TASK REQUIREMENTS ▸
Return each line in the records below that includes "machine".

SUPPLIED DATA ▸
####################

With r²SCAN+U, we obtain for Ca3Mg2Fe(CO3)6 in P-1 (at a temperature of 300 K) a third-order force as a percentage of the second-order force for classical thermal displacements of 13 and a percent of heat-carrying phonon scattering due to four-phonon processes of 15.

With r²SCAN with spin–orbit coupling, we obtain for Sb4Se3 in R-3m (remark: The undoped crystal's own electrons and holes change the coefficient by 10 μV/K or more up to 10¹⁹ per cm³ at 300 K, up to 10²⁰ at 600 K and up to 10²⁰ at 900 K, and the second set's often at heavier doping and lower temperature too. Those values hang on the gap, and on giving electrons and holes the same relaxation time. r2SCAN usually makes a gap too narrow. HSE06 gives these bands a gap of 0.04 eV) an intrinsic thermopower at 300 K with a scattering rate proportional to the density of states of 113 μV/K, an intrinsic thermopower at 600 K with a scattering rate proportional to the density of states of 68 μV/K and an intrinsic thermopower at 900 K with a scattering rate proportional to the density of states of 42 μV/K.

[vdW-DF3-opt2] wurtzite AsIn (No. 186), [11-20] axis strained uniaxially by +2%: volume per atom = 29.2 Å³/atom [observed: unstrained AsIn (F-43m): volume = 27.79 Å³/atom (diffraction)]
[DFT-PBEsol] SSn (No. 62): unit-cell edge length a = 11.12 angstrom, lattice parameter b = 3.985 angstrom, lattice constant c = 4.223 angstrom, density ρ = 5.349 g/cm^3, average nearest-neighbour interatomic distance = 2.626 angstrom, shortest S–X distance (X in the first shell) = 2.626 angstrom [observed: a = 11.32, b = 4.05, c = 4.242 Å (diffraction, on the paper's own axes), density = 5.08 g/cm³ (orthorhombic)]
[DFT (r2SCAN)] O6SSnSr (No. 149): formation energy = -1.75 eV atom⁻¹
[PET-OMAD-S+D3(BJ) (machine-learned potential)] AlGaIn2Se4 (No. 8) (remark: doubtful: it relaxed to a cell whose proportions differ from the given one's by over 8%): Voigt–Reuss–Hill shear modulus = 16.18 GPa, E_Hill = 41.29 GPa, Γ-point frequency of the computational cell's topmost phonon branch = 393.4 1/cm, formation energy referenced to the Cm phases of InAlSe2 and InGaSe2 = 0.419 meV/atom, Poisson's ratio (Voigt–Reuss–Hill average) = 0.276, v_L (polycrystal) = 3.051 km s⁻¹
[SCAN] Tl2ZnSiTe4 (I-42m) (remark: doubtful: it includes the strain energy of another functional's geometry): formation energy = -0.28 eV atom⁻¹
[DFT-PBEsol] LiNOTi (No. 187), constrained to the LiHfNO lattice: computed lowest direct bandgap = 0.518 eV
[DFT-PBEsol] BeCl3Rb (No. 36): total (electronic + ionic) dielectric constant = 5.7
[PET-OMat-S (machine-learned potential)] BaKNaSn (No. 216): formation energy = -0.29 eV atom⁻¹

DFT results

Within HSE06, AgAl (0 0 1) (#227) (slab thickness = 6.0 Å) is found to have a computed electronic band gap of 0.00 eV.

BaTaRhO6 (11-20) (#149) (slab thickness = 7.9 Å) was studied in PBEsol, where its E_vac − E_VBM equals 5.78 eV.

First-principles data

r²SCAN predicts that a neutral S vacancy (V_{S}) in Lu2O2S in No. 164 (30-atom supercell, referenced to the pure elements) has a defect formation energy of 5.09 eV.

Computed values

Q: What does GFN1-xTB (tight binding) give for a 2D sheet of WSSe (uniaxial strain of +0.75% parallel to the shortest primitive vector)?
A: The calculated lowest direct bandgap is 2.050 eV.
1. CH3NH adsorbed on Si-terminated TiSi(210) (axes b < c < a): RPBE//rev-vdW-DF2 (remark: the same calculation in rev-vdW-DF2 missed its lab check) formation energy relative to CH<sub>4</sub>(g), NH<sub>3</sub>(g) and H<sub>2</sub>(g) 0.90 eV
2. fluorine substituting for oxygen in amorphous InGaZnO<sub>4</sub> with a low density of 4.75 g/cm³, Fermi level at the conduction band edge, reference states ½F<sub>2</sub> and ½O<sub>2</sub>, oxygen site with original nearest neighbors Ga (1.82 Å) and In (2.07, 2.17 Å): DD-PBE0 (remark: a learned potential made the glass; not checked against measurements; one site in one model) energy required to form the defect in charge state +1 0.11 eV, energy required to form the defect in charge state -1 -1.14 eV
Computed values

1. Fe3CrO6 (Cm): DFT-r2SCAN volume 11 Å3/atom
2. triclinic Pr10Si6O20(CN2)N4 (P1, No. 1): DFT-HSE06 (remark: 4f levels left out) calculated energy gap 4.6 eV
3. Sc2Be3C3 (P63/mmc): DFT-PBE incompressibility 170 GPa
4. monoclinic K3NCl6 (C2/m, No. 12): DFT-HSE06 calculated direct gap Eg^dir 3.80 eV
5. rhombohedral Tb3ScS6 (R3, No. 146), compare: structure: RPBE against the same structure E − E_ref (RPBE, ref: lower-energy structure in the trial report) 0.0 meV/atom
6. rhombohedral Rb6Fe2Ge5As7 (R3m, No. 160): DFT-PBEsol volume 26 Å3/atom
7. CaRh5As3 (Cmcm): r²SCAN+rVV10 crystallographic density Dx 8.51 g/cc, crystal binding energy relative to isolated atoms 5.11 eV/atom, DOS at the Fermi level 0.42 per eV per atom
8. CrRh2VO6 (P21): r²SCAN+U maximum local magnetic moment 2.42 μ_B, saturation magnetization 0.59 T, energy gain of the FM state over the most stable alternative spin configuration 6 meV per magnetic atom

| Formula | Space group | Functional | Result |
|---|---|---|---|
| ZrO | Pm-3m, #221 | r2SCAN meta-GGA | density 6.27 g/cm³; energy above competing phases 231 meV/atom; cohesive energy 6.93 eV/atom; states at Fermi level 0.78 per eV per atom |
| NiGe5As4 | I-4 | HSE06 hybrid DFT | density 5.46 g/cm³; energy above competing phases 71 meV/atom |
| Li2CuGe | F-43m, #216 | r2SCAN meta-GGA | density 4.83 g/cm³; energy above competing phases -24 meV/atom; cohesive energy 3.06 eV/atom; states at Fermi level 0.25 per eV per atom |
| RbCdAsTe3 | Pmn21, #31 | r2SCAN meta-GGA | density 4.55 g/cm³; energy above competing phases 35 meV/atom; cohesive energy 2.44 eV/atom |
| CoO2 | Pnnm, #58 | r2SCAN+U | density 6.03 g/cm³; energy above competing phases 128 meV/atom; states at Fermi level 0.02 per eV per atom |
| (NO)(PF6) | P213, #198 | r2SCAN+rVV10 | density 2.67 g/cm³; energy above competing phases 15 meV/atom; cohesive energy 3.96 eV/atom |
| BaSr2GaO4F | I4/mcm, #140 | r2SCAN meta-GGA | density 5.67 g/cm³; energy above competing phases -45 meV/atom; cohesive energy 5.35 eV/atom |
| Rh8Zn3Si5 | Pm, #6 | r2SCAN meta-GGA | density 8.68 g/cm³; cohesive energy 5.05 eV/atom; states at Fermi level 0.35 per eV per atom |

####################

WRITTEN ANSWER ▸
[PET-OMAD-S+D3(BJ) (machine-learned potential)] AlGaIn2Se4 (No. 8) (remark: doubtful: it relaxed to a cell whose proportions differ from the given one's by over 8%): Voigt–Reuss–Hill shear modulus = 16.18 GPa, E_Hill = 41.29 GPa, Γ-point frequency of the computational cell's topmost phonon branch = 393.4 1/cm, formation energy referenced to the Cm phases of InAlSe2 and InGaSe2 = 0.419 meV/atom, Poisson's ratio (Voigt–Reuss–Hill average) = 0.276, v_L (polycrystal) = 3.051 km s⁻¹
[PET-OMat-S (machine-learned potential)] BaKNaSn (No. 216): formation energy = -0.29 eV atom⁻¹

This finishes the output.